According to the Indictment, "From September 2001 through September 2008, Giuseppe and Teresa Giudice allegedly engaged in a mail and wire fraud conspiracy in which they submitted to lenders fraudulent mortgage and other loan applications and supporting documents in order to obtain mortgages and other loans. The Giudices falsely represented on loan applications and supporting documents that they were employed and/or receiving substantial salaries when, in fact, they were either not employed or not receiving such salaries.

"For example, in September 2001, Teresa Giudice [allegedly] applied for a mortgage loan of $121,500 for which she submitted a loan application that falsely claimed that she was employed as an executive assistant. She also [allegedly] submitted fake W-2 Forms and fake paystubs purportedly issued by her employer. The indictment also charges specific instances where the Giudices [allegedly] committed bank fraud and loan application fraud in the course of obtaining loans from several banks...

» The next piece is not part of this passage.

Calculated properties

Calculations on a neutral Te vacancy (next to 3 Ge and 3 Sb) in GeSb2Se2Te2 (R3m) (supercell of 28 atoms) with rev-vdW-DF2 yield an average outward displacement of the defect's nearest neighbors of -0.075 angstrom and a displacement d_max of the most displaced host atom of 0.194 angstrom. With MACE-MPA-0 (machine-learned potential), we obtain for Mg3Pr (Fm-3m) (remark: not the ground state) an isotropic aggregate VP of 4.588 km/s, a transverse wave speed cT in a polycrystalline solid of 2.741 km/s and a Debye temperature from elastic constants of 307.2 K.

DFT results

Compound; Symmetry; Functional; Elastic stiffness C11 [GPa]; Elastic stiffness C12 [GPa]; Elastic stiffness C13 [GPa]; Elastic stiffness C22 [GPa]; Elastic stiffness C23 [GPa]; Elastic stiffness C33 [GPa]
C14H26Cu2N4O10; P-1; r²SCAN+rVV10; 23.3; 13.5; 25.6; 29.3; 20.9; 75.0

The indictment also alleges that during tax years 2004 through 2008, Giuseppe Giudice received income totaling $996,459, but [allegedly] did not file tax returns for those years."

The conspiracy to commit mail and wire fraud count carries a maximum potential penalty of 20 years of in prison and a $250,000 fine. The bank fraud and loan application fraud counts each carry a maximum potential penalty of 30 years in prison and a $1 million fine. The bankruptcy fraud counts each carry a maximum penalty of five years in prison and a $250,000 fine. The failure to file a tax return counts each carry a maximum penalty of one year in prison and a $100,000 fine.

U.S. Attorney Fishman credited special agents of the Federal Deposit Insurance Corporation, Office of Inspector General, New York Region, under the direction of Special Agent in Charge A. Derek Evans; special agents of IRS-Criminal Investigation, under the direction of Special Agent in Charge Shantelle P. Kitchen; and Region 3 U.S. Trustee Roberta DeAngelis and the Newark office of the U.S. Trustee, with the investigation which led to today’s indictment.

The government is represented by Assistant U.S. Attorneys Jonathan W. Romankow and Rachael Honig of the U.S. Attorney’s Office, Criminal Division in Newark.

The charges and allegations contained in the indictment are merely accusations, and the defendants are considered innocent unless and until proven guilty.